Instructions to follow: According to the passage about Paul's painting, music and career "escape plan", who introduced Paul to Mark Rothko's works?

Text passage:
=== Section Start ===
Such transcendence can also be experienced, in his opinion, through painting. "My friend, composer Michael Tremblay, introduced me to Mark Rothko's works and we started mimicking his style," says Paul. "I found painting relaxing, and I could apply some subconscious character work in the process. I like to paint with my eyes shut so I get closer to my true eyesight, and disconnect myself from trying to achieve deliberate results. Eventually when I can trust myself to not get in the way of what's coming out of me, I open my eyes and work towards finishing it. I have no skill or training as a visual artist but I love the experience."

The Tremblay/Nolan band Colorfield, is named after the 1950s abstract expressionism movement Rothko had been a part of, which advocated color to be the subject itself, freed from objective context. "We had a lot of influences from STARS, PATRICK WATSON, RADIOHEAD etc. We are co-writing a concept album called T+L," comments the performer.

Paul's career "escape plan" seems a bit far from his artistic side: becoming a fireman! "I think it'd be really interesting and fulfilling," he explains. "Thrilling too! When I was 25 I tried to get into the Rappel Attack forest fire fighting team in British Columbia, a three-man-team that rappels into the mountains to put out small fires before they get out of hand. But I may be getting too long in the tooth to start that career now!"
=== Section End ===
Material shown:
=== Section Start ===
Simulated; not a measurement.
{"formula": "Ni2PdTe4", "space_group": "Fd-3m", "property": "band gap", "method": {"name": "HSE06, without phonons or spin–orbit coupling", "program": "dft", "known_error": "In our tests HSE06 left no gap in two magnets that are measured to have one of about 1 eV or more."}, "notes": ["The calculation keeps the crystal's symmetry, so it could miss a gap that needs orbitals or charges to order, or atoms to pair."], "caution": "The crystal's structure or ground state is in some doubt; see the notes after the results.", "values": {"band_gap_eV": 0.0, "sizes_of_the_largest_moments_within_atomic_spheres_μB": {"Ni": 0.68, "Pd": 0.17}}, "structure": {"origin_choice": 2, "cell": {"a": 10.877}, "sites": [["Ni", "16c", 0, 0, 0], ["Pd", "8b", 0.375, 0.375, 0.375], ["Te", "32e", 0.237, 0.237, 0.237]], "relaxed_in": "r²SCAN", "starting_structure": "a calculated one from the Alexandria database"}, "ground_state": {"method": "r²SCAN", "program": "dft", "energy_above_hull_meV_per_atom": 0, "band_gap_eV": 0.0, "band_gap_with_spin_orbit_eV": 0.0, "magnetic_order": "ferromagnetic"}, "notes_on_the_results": {"notes": ["Neither spin has a gap at the Fermi level in HSE06.", "The remaining notes are on the crystal's structure and ground state.", "DFT often gives a metal weak moments that the real one lacks, so this one's may not be real."]}, "run_times": {"this_property": ["HSE06 single point with band energies (14 atoms, 4×4×4 k-mesh, bands at 3 k-points, spin-polarised): 2.5 min on 16 vCPUs (AMD EPYC).", "HSE06 single point with band energies (14 atoms, 4×4×4 k-mesh, bands at 3 k-points, spin-polarised): 90 s on 32 vCPUs (AMD EPYC).", "PBEsol+U single point, 6 runs (14 atoms, 2×2×2 k-mesh, spin-polarised): 8 to 16 s each on 4 vCPUs (AMD EPYC), summing to 73 s.", "PBEsol+U search for the lowest filling of the orbitals (14 atoms, 2×2×2 k-mesh, spin-polarised, light settings): 18 s on 4 vCPUs (AMD EPYC).", "Together these used 94 vCPU-minutes."]}}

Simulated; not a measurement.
{"formula": "La2Cu2O2TeSe", "space_group": "P4mm", "property": "second-order optical susceptibility", "method": {"name": "r²SCAN perturbation theory to third order, for the electrons at low frequency with the ions held", "program": "The DFT code, with our own scripts for the figures over directions", "known_error": "In our tests on 17 crystals with gaps over 1.5 eV in r²SCAN, a main entry was typically 15% from the one measured with infrared light and at worst 3 times it, in NaNO₂, and small entries were far rougher."}, "notes": ["The response has local fields but no excitons, and keeps r²SCAN's own gap, which is about 1.6 eV on its k-mesh, though a mesh can miss the band edges.", "d is half of χ⁽²⁾, in Voigt's notation with x, y and z along a, b and c. Symmetry, and Kleinman's at low frequency, gives the entries that aren't listed, and all change sign in the inverted crystal.", "A powder's d is Kurtz and Perry's root mean square over orientations, which ignores phase matching. The largest d is a size, without its sign.", "Copper's filled 3d levels lie too high in r²SCAN, which often makes the gap far too narrow, so the electrons' response may be several times too large.", "The values leave out spin–orbit coupling.", "The remaining notes are on the crystal's structure and ground state.", "r²SCAN binds monovalent Cu in oxides too weakly against divalent Cu and the metal, by about 0.1 eV for each Cu atom in our test against measurement. So it makes Cu₂O unstable against CuO and Cu, though the real one is stable.", "r²SCAN puts Cu's and Ag's filled d levels too high, so such a compound's gap is typically 0.6 to 1.1 eV too narrow, and can close.", "With spin–orbit coupling a gap in r²SCAN is usually too narrow, so it needn't be nearer the real one than the gap without."], "structure": {"cell": {"a": 4.117, "c": 9.111}, "sites": [["La", "1a", 0, 0, 0], ["La", "1b", 0.5, 0.5, 0.2658], ["Cu", "2c", 0.5, 0, 0.6597], ["O", "2c", 0.5, 0, 0.134], ["Te", "1a", 0, 0, 0.4768], ["Se", "1b", 0.5, 0.5, 0.8172]], "relaxed_in": "r²SCAN", "starting_structure": "a calculated one from the Open Quantum Materials Database"}, "values": {"powder_d_pm_per_V": 2.75, "largest_d_with_pump_and_harmonic_polarised_alike_pm_per_V": 3.38, "light_polarised_for_that_d": "along c", "d_pm_per_V": {"d33": -3.38, "d31": 2.87}, "refractive_indices_for_light_polarised": {"across c": 2.822, "along c": 2.613}, "miller_ratio_pm_per_V": 0.01}, "ground_state": {"method": "r²SCAN", "program": "dft", "energy_above_hull_meV_per_atom": 9, "magnetic_order": "none"}, "notes_on_the_results": {"notes": ["Miller's ratio is the powder's d over the cube of the mean linear susceptibility. The run bounds its own numerical error at 0.01 pm/V in an entry of d."]}, "run_times": {"this_property": ["r²SCAN DFPT Raman tensors and χ⁽²⁾ with their ground state (8 atoms, 108 k-points, 500-point k-mesh for the density and further k-points of its own for the field's response): 2.6 min on 16 vCPUs (AMD EPYC)."]}}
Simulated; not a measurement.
{"formula": "LuCrPoO6", "space_group": "P-31c", "property": "magnetic ground state among collinear orders", "method": {"name": "r²SCAN", "program": "dft", "known_error": "On insulators without a U in our tests, it told rightly whether a magnet has a net moment or is an antiferromagnet in 124 of 135, missed measured ordered moments by 0.4 μB on average, and gave an order to 9 of 22 that really have none."}, "notes": ["The moments are spins alone, and a site's is that within a sphere whose radius is about 0.4 of its atom's shortest bond.", "The values with spin–orbit coupling rest on a further run, with no atom moved and the spins started along c. All the others leave it out.", "Nearly all the compounds of Po from which the hull is built are copies of like elements' compounds, so a missing competing phase is likelier than usual."], "caution": "Some of these results are doubtful; see the notes after them.", "values": {"magnetic_order": "antiferromagnetic", "kind_of_order_is_decided_in_this_method": true, "net_moment_μB_per_formula_unit": 0.0, "site_moments_μB": {"Cr": [2.09, -2.09], "O": [0.04, -0.04, 0.0]}, "with_spin_orbit": {"sizes_of_spin_moments_μB": {"Cr": 2.1}}, "without_it_on_the_same_k_points": {"sizes_of_spin_moments_μB": {"Cr": 2.09}}, "list_of_orders": [{"order": "the ground state's order (spins opposed in 2/3 of the Cr–Cr pairs at 5.23 Å and 1/3 at 5.63 Å)", "energy_meV_per_magnetic_atom": -77}, {"order": "spins opposed in 2/3 of the Cr–Cr pairs at 5.23 Å and half at 5.63 Å", "energy_meV_per_magnetic_atom": -76}, {"order": "spins opposed in 2/3 of the Cr–Cr pairs at 5.23 Å and 2/3 at 5.63 Å", "energy_meV_per_magnetic_atom": -76}, {"order": "parallel spins", "energy_meV_per_magnetic_atom": 0}]}, "structure": {"cell": {"a": 5.243, "c": 9.454}, "sites": [["Lu", "2b", 0, 0, 0], ["Cr", "2c", "1/3", "2/3", 0.25], ["Po", "2d", "2/3", "1/3", 0.25], ["O", "12i", -0.0204, 0.3418, 0.6354]], "relaxed_in": "r²SCAN", "starting_structure": "a guess, made by putting other elements into another crystal's structure, with its cell estimated from like compounds, by learned potentials and a fit to DFT's volumes"}, "ground_state": {"method": "r²SCAN", "program": "dft", "energy_above_hull_meV_per_atom": 130}, "notes_on_the_results": {"notes": ["By their coarse meshes of k-points, the list's energies can be several meV off.", "Spins are opposed in 2/3 of the Cr–Cr pairs at 5.24 Å and in 1/3 at 5.61 Å. The spins form (100) layers 1.5 to 3.0 Å apart, two up and two down.", "This is the lowest state found from seven collinear starts. The list's distances and energies, per Cr, are from rougher runs with fewer k-points, on the structure relaxed from parallel spins. With the two compared states relaxed and with the full k-points, this state lies 97 meV per Cr below parallel spins. The list leaves out further states, from +0.1 up.", "By our own fit to the orders' energies, the Cr–Cr pairs at 5.23 Å favour opposed spins, yet this order has 1/3 of them parallel. So a non-collinear order, which this search leaves out, is likely to be lower.", "The ground state's band edges weren't searched for again with spin–orbit coupling, so its gap with that may be too wide.", "Without a U, the gap in r²SCAN of a compound with moments on an open d shell can be several times too narrow."]}}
=== Section End ===
Output of the exercise: His friend, composer Michael Tremblay.